Titled "How We Family," the ad is part of a broader effort to to challenge conventional—that is to say, conservative—definitions of family. Tylenol launched the campaign last fall by repurposing the classic holiday dinner scene in Norman Rockwell's painting "Freedom from Want," to profile contemporary families, including a lesbian couple who work closely with one woman's ex-husband to raise the children from both relationships.
Sure, the tagline is a little clunky. And the cultural tides on LGBT issues have been shifting for a while now (a majority of Americans expect the Supreme Court to allow same sex marriage in the court's imminent decision, and support it; brands have been increasingly open in embracing the LGBT community). So it's a question of degrees as to how much Tylenol is pioneering, and how much it's capitalizing.

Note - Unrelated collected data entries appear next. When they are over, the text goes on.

Relaxed structures: P-31m Ta2N(11-2-1) on Cmcm LaRh(111)

2 cells of Ta2N(11-2-1) on 3 of LaRh(111), with [1-21-3] along [11-2]; the film is strained by +1.8% and −2.4% in the plane and +0.4% along its normal. The learned potential PET-MAD placed the film on the substrate, for up to three pairs of terminations. DFT then relaxed up to 6 Å on each side of the interface, with the rest of the substrate held and the rest of the film rigid, and the same atoms of each slab alone.

The interface (30 La, 30 N, 30 Rh and 60 Ta atoms), relaxed in r2SCAN+rVV10:
150
Lattice="4.3236 5.9303 0 -12.7845 5.9303 0 0 0 38.4" pbc="T T F"
La -10.159 7.328 7.136
La -4.456 7.328 7.136
La 1.247 7.328 7.136
Rh -0.565 1.914 7.422
Rh -7.647 7.844 7.422
Rh -1.944 7.844 7.422
La -7.208 4.77 7.768
La -1.505 4.77 7.768
La -8.587 10.701 7.768
Rh -4.425 4.326 7.957
Rh 1.278 4.326 7.957
Rh -5.804 10.256 7.957
Rh -2.583 2.619 9.646
Rh -9.665 8.55 9.646
Rh -3.963 8.55 9.646
La 0.304 2.174 9.987
La -6.778 8.104 9.987
La -1.075 8.104 9.987
La -9.606 5.538 10.446
La -3.903 5.538 10.446
La 1.799 5.538 10.446
Rh -6.768 5.028 10.618
Rh -1.065 5.028 10.618
Rh -8.147 10.958 10.618
Rh -5.153 3.402 12.425
Rh 0.55 3.403 12.425
Rh -6.532 9.333 12.425
La -2.302 2.841 12.564
La -9.384 8.772 12.564
La -3.681 8.772 12.564
La -12.235 6.28 13.18
La -6.532 6.28 13.18
La -0.829 6.28 13.18
Rh -9.383 5.719 13.319
Rh -3.681 5.719 13.319
Rh 2.022 5.719 13.319
Rh -2.046 4.081 15.204
Rh -9.137 9.948 15.187
La -4.9 3.675 15.294
La 0.797 3.669 15.321
Rh -7.851 4.077 15.318
La -6.309 9.557 15.291
La -9.147 6.976 15.941
La -2.043 1.063 15.962
Rh -11.987 6.406 16.033
La -3.395 6.996 15.984
Rh -6.197 6.378 16.06
Rh -0.519 6.452 16.095
La -7.647 4.428 18.231
La -1.864 4.495 18.209
La -9.077 10.309 18.219
Rh -4.586 5.053 18.292
Rh 1.092 4.965 18.356
La -0.379 7.859 18.433
La 0.927 1.757 18.461
La -6.15 7.655 18.469
Rh -1.852 1.583 19.097
Rh -8.886 7.306 19.057
Rh -2.927 7.399 19.235
Rh -6.4 10.599 19.267
Ta -3.614 3.54 20.968
Ta -4.312 6.333 21.017
Ta 1.41 6.295 21.009
Ta -10.076 6.421 21.043
N 0.99 1.624 21.108
Ta 2.11 3.489 21.088
N 0.247 4.539 21.136
N -6.07 7.525 21.095
Ta -4.96 9.345 21.092
N -5.439 4.54 21.159
Ta -7.892 8.699 21.29
Ta -8.589 11.578 21.334
Ta -0.798 2.703 21.383
Ta -1.566 5.587 21.419
Ta -7.165 5.709 21.399
Ta -2.18 8.684 21.36
N -2.662 2.162 22.257
N -9.032 5.141 22.295
Ta 1.164 1.661 23.329
Ta 0.482 4.605 23.348
Ta -5.902 7.569 23.309
Ta -0.159 7.589 23.271
Ta -6.562 10.553 23.335
Ta -5.19 4.616 23.354
N -1.299 5.73 23.492
N -7.696 8.703 23.451
N -1.968 8.657 23.497
N -8.382 11.613 23.469
Ta -1.732 0.852 23.66
Ta -8.091 3.843 23.681
Ta -2.414 3.818 23.675
Ta -8.787 6.813 23.658
Ta -3.101 6.816 23.703
Ta -9.491 9.763 23.68
N 1.471 3.315 24.677
N -4.926 6.291 24.673
Ta -6.043 2.805 25.632
Ta -1.038 5.784 25.642
Ta -7.422 8.745 25.642
Ta -8.12 11.701 25.634
Ta -0.359 2.792 25.657
Ta -6.748 5.772 25.653
N -1.461 0.927 25.799
N -7.848 3.896 25.814
N -2.148 3.901 25.819
N -8.54 6.874 25.812
Ta -3.26 2.028 26.012
Ta -9.652 4.993 26.012
Ta -3.949 4.994 26.015
Ta 1.753 4.988 26.009
Ta -10.341 7.959 26.015
Ta -4.639 7.953 26.009
N -0.759 7.451 26.985
N -7.151 10.416 26.985
Ta -1.228 0.991 27.972
Ta -7.62 3.956 27.972
Ta -1.92 3.965 27.978
Ta -8.312 6.93 27.978
Ta -2.564 6.932 27.994
Ta -8.957 9.897 27.994
N 2.015 5.042 28.181
N -3.688 5.066 28.184
N -10.08 8.031 28.184
N -4.378 8.007 28.181
Ta -4.772 3.163 28.341
Ta -11.165 6.128 28.341
Ta 0.228 6.149 28.33
Ta -6.165 9.115 28.33
Ta 0.9 3.169 28.394
Ta -5.493 6.134 28.394
N -0.982 2.618 29.291
N -7.374 5.583 29.291
Ta -2.86 2.111 30.207
Ta -9.252 5.076 30.207
Ta 2.204 5.125 30.335
Ta -4.189 8.09 30.335
Ta -3.522 5.09 30.367
Ta -9.915 8.055 30.367
Ta -0.006 1.271 30.539
Ta -6.398 4.237 30.539
Ta -0.701 4.331 30.487
Ta -7.093 7.296 30.487
N 0.383 6.181 30.629
Ta -1.435 7.25 30.624
N -6.009 9.146 30.629
Ta -7.827 10.215 30.624
N -4.625 3.185 30.678
N -11.017 6.15 30.678
N -3.185 6.745 31.446
N -9.577 9.71 31.446

The strained slab of P-31m Ta2N(11-2-1) alone (30 N and 60 Ta atoms), relaxed in r2SCAN+rVV10:
90
Lattice="4.3236 5.9303 0 -12.7845 5.9303 0 0 0 24" pbc="T T F"
N 1.133 1.596 6.733
N -5.26 4.561 6.733
N 0.438 4.568 6.776
N -5.955 7.533 6.776
Ta 2.282 3.479 6.936
Ta -3.474 3.554 6.896
Ta -4.11 6.444 6.936
Ta 1.556 6.36 6.92
Ta -9.866 6.519 6.896
Ta -4.836 9.325 6.92
Ta -2.054 8.623 7.146
Ta -8.446 11.588 7.146
Ta -0.599 2.688 7.199
Ta -1.389 5.598 7.16
Ta -6.991 5.653 7.199
Ta -7.781 8.563 7.16
N -2.471 2.18 8.079
N -8.863 5.145 8.079
Ta -5.077 4.607 9.085
Ta 0.631 4.578 9.096
Ta -5.761 7.543 9.096
Ta -11.47 7.572 9.085
Ta -0.009 7.572 9.075
Ta -6.401 10.538 9.075
N -1.156 5.728 9.25
N -1.841 8.628 9.252
N -7.548 8.693 9.25
N -8.233 11.593 9.252
Ta -1.561 0.845 9.463
Ta -7.954 3.81 9.463
Ta -2.236 3.82 9.463
Ta -8.628 6.785 9.463
Ta -2.957 6.783 9.493
Ta -9.35 9.748 9.493
N 1.608 3.298 10.45
N -4.784 6.263 10.45
Ta -5.887 2.791 11.402
Ta -0.208 2.776 11.429
Ta -6.6 5.741 11.429
Ta -12.279 5.756 11.402
Ta -0.875 5.764 11.419
Ta -7.267 8.729 11.419
N -1.31 0.905 11.593
N -7.702 3.871 11.593
N -2.001 3.89 11.604
N -8.393 6.855 11.604
Ta -3.114 2.007 11.791
Ta -9.506 4.972 11.791
Ta -3.803 4.973 11.794
Ta 1.899 4.966 11.788
Ta -10.195 7.938 11.794
Ta -4.493 7.931 11.788
N -0.613 7.429 12.764
N -7.005 10.394 12.764
Ta -1.082 0.969 13.751
Ta -7.474 3.934 13.751
Ta -1.774 3.944 13.757
Ta -8.166 6.909 13.757
Ta -2.418 6.911 13.773
Ta -8.811 9.876 13.773
N -3.542 5.045 13.963
N 2.161 5.021 13.96
N -9.934 8.01 13.963
N -4.232 7.986 13.96
Ta -4.626 3.142 14.12
Ta -11.019 6.107 14.12
Ta 0.374 6.128 14.109
Ta -6.019 9.093 14.109
Ta 1.046 3.148 14.173
Ta -5.346 6.113 14.173
N -0.836 2.596 15.07
N -7.228 5.562 15.07
Ta -2.714 2.09 15.986
Ta -9.106 5.055 15.986
Ta -3.377 5.068 16.146
Ta 2.35 5.103 16.114
Ta -9.769 8.033 16.146
Ta -4.043 8.068 16.114
Ta 0.14 1.25 16.318
Ta -6.252 4.215 16.318
Ta -0.555 4.31 16.266
Ta -6.947 7.275 16.266
N 0.529 6.16 16.408
Ta -1.289 7.229 16.403
N -5.863 9.125 16.408
Ta -7.681 10.194 16.403
N -4.479 3.164 16.457
N -10.871 6.129 16.457
N -3.039 6.724 17.225
N -9.431 9.689 17.225

The interface (30 La, 30 N, 30 Rh and 60 Ta atoms), relaxed in r2SCAN+rVV10:
150
Lattice="4.3236 5.9303 0 -12.7845 5.9303 0 0 0 38.4" pbc="T T F"
La -10.159 7.328 7.521
La -4.456 7.328 7.521
La 1.247 7.328 7.521
Rh -0.565 1.914 7.807
Rh -7.647 7.844 7.807
Rh -1.944 7.844 7.807
La -7.208 4.77 8.153
La -1.505 4.77 8.153
La -8.587 10.701 8.153
Rh -4.425 4.326 8.342
Rh 1.278 4.326 8.342
Rh -5.804 10.256 8.342
Rh -2.583 2.619 10.031
Rh -9.665 8.55 10.031
Rh -3.963 8.55 10.031
La 0.304 2.174 10.372
La -6.778 8.104 10.372
La -1.075 8.104 10.372
La -9.606 5.538 10.831
La -3.903 5.538 10.831
La 1.799 5.538 10.831
Rh -6.768 5.028 11.004
Rh -1.065 5.028 11.004
Rh -8.147 10.958 11.004
Rh -5.153 3.402 12.81
Rh 0.55 3.403 12.81
Rh -6.532 9.333 12.81
La -2.302 2.841 12.949
La -9.384 8.772 12.949
La -3.681 8.772 12.949
La -12.235 6.28 13.565
La -6.532 6.28 13.565
La -0.829 6.28 13.565
Rh -9.383 5.719 13.704
Rh -3.681 5.719 13.704
Rh 2.022 5.719 13.704
Rh -7.825 4.085 15.579
Rh -2.187 4.062 15.643
La 0.716 3.645 15.666
La -4.971 3.667 15.652
La -6.379 9.572 15.67
Rh -9.264 10.007 15.652
La -2.054 1.05 16.341
La -9.159 6.976 16.337
La -3.396 7.051 16.282
Rh -6.237 6.52 16.391
Rh -0.522 6.431 16.509
Rh -11.961 6.436 16.552
La -7.703 4.484 18.494
La -1.91 4.526 18.519
La -9.018 10.394 18.516
La 1.17 2.033 18.897
La -5.849 7.817 18.853
La -0.147 7.902 18.858
Rh -8.514 7.265 19.297
Rh -10.68 5.144 19.491
Rh 0.684 5.13 19.505
Rh -2.971 7.523 19.451
Rh -1.496 1.43 19.604
Rh -5.097 4.988 19.896
N -3.113 5.59 20.477
N -9.659 8.575 20.454
Ta -6.312 3.145 21.394
Ta -7.772 9.049 21.408
Ta 0.045 0.093 21.468
Ta -0.668 3.209 21.49
Ta -7.052 6.11 21.453
Ta -1.364 6.104 21.453
N -5.946 7.987 21.515
N -0.223 7.963 21.532
N 0.451 5.035 21.588
N -6.632 10.893 21.551
Ta -9.873 6.879 21.711
Ta -3.44 3.911 21.767
Ta 2.263 3.954 21.75
Ta -4.18 6.839 21.787
Ta 1.535 6.866 21.8
Ta -4.865 9.825 21.775
N -0.93 1.466 22.737
N -7.321 4.42 22.713
Ta 0.924 1.984 23.683
Ta -5.48 4.947 23.728
Ta -6.153 7.934 23.721
Ta -0.437 7.914 23.741
Ta 0.264 4.971 23.776
Ta -6.812 10.867 23.758
N -3.666 3.875 23.904
N 2.044 3.851 23.887
N -10.053 6.838 23.877
N -4.356 6.811 23.914
Ta -1.863 2.782 24.1
Ta -8.271 5.732 24.072
Ta -2.55 5.735 24.079
Ta 3.128 5.75 24.092
Ta -8.948 8.699 24.087
Ta -3.244 8.7 24.07
N -0.737 6.262 25.088
N -7.134 9.214 25.082
Ta -3.919 3.793 26.048
Ta -10.311 6.758 26.048
Ta 1.777 3.788 26.053
Ta -4.615 6.753 26.053
Ta 1.09 6.759 26.053
Ta -5.303 9.724 26.053
N -2.127 2.705 26.234
N -8.519 5.67 26.234
N 2.891 5.677 26.242
N -3.501 8.642 26.242
Ta -0.329 1.626 26.424
Ta -6.721 4.591 26.424
Ta -1.018 4.597 26.421
Ta -7.41 7.562 26.421
Ta -1.708 7.556 26.427
Ta -8.1 10.521 26.427
N 1.493 2.133 27.397
N -4.899 5.098 27.397
Ta -2.361 2.648 28.379
Ta -8.754 5.613 28.379
Ta -3.08 5.623 28.375
Ta 2.654 5.632 28.378
Ta -9.472 8.588 28.375
Ta -3.738 8.597 28.378
N -1.272 4.55 28.606
N -7.664 7.515 28.606
N -1.955 7.478 28.606
N -8.347 10.443 28.606
Ta 0.522 3.441 28.742
Ta -5.87 6.406 28.742
Ta -5.182 3.45 28.755
Ta -11.575 6.415 28.755
Ta -0.131 6.416 28.777
Ta -6.523 9.381 28.777
N 1.72 6.957 29.729
N -4.672 9.922 29.729
Ta -0.711 1.54 30.623
Ta -7.103 4.505 30.623
Ta -1.491 4.421 30.685
Ta -7.884 7.386 30.685
Ta -2.163 7.488 30.704
Ta -8.555 10.453 30.704
Ta -4.24 5.29 30.899
Ta -10.633 8.255 30.899
Ta -3.551 2.369 31.023
N 0.366 3.435 31.025
Ta -9.944 5.334 31.023
Ta 1.465 5.263 30.985
N -6.026 6.4 31.025
Ta -4.927 8.228 30.985
N -5.323 3.419 31.069
N -11.715 6.384 31.069

The strained slab of P-31m Ta2N(11-2-1) alone (30 N and 60 Ta atoms), relaxed in r2SCAN+rVV10:
90
Lattice="4.3236 5.9303 0 -12.7845 5.9303 0 0 0 24" pbc="T T F"
N -3.071 5.625 6.746
N -9.463 8.59 6.746
N -4.477 2.083 7.543
N -10.87 5.048 7.543
N 0.538 5.06 7.584
Ta -1.314 6.119 7.606
N -5.854 8.025 7.584
Ta -7.707 9.084 7.606
Ta -6.279 3.064 7.75
Ta -12.672 6.029 7.75
Ta -0.598 3.256 7.791
Ta -6.99 6.221 7.791
Ta -3.379 3.986 7.856
Ta 2.347 3.989 7.872
Ta -9.771 6.952 7.856
Ta -4.045 6.954 7.872
Ta 1.571 6.927 7.991
Ta -4.821 9.892 7.991
N -0.894 1.496 8.909
N -7.286 4.461 8.909
Ta 0.983 2.034 9.862
Ta -5.409 4.999 9.862
Ta 0.347 5.039 9.893
Ta -6.045 8.004 9.893
Ta -0.332 7.956 9.881
Ta -6.724 10.921 9.881
N -3.591 3.943 10.031
N 2.124 3.887 10.026
N -9.983 6.909 10.031
N -4.268 6.852 10.026
Ta -2.469 5.786 10.221
Ta -8.861 8.751 10.221
Ta -1.828 2.816 10.256
Ta -8.22 5.781 10.256
Ta 3.182 5.784 10.257
Ta -3.21 8.749 10.257
N -0.664 6.308 11.239
N -7.057 9.273 11.239
Ta -3.856 3.843 12.204
Ta 1.84 3.838 12.209
Ta -10.249 6.808 12.204
Ta -4.552 6.804 12.209
Ta 1.152 6.809 12.209
Ta -5.24 9.774 12.209
N -2.064 2.755 12.39
N -8.456 5.72 12.39
N 2.954 5.726 12.398
N -3.439 8.692 12.398
Ta -0.266 1.676 12.579
Ta -6.658 4.641 12.579
Ta -0.955 4.647 12.577
Ta -7.347 7.612 12.577
Ta -1.645 7.606 12.583
Ta -8.037 10.571 12.583
N 1.556 2.183 13.553
N -4.836 5.148 13.553
Ta -2.299 2.698 14.534
Ta -8.691 5.663 14.534
Ta -3.017 5.673 14.531
Ta 2.717 5.682 14.534
Ta -9.409 8.638 14.531
Ta -3.675 8.647 14.534
N -1.209 4.6 14.761
N -1.892 7.528 14.761
N -7.602 7.565 14.761
N -8.284 10.493 14.761
Ta -5.12 3.5 14.911
Ta 0.585 3.491 14.898
Ta -11.512 6.465 14.911
Ta -5.807 6.456 14.898
Ta -0.068 6.466 14.933
Ta -6.461 9.431 14.933
N 1.783 7.007 15.884
N -4.609 9.972 15.884
Ta -0.648 1.59 16.779
Ta -1.429 4.471 16.841
Ta -7.04 4.555 16.779
Ta -7.821 7.436 16.841
Ta -2.1 7.538 16.859
Ta -8.492 10.503 16.859
Ta -4.178 5.34 17.055
Ta 1.527 5.313 17.14
Ta -10.57 8.305 17.055
Ta -4.865 8.278 17.14
Ta -3.489 2.419 17.179
N -5.26 3.469 17.225
N 0.429 3.485 17.18
Ta -9.881 5.384 17.179
N -11.652 6.434 17.225
N -5.963 6.45 17.18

But that also almost doesn't matter. In a marketplace where some consumers still lose their minds over a Cheerios commercial with an interracial couple, and where the heads of reactionaries similarly explode over Tylenol's decision to feature a same-sex couple in an ad, the brand deserves credit for using its ad dollars to spread a message that's in exactly the right spirit … even with a desire to profit (and a considerable opportunity to do so) at the heart of it.
And while the topic might seem a bit far afield from the brand's core business, it's actually pretty appropriate for a product that makes pain go away.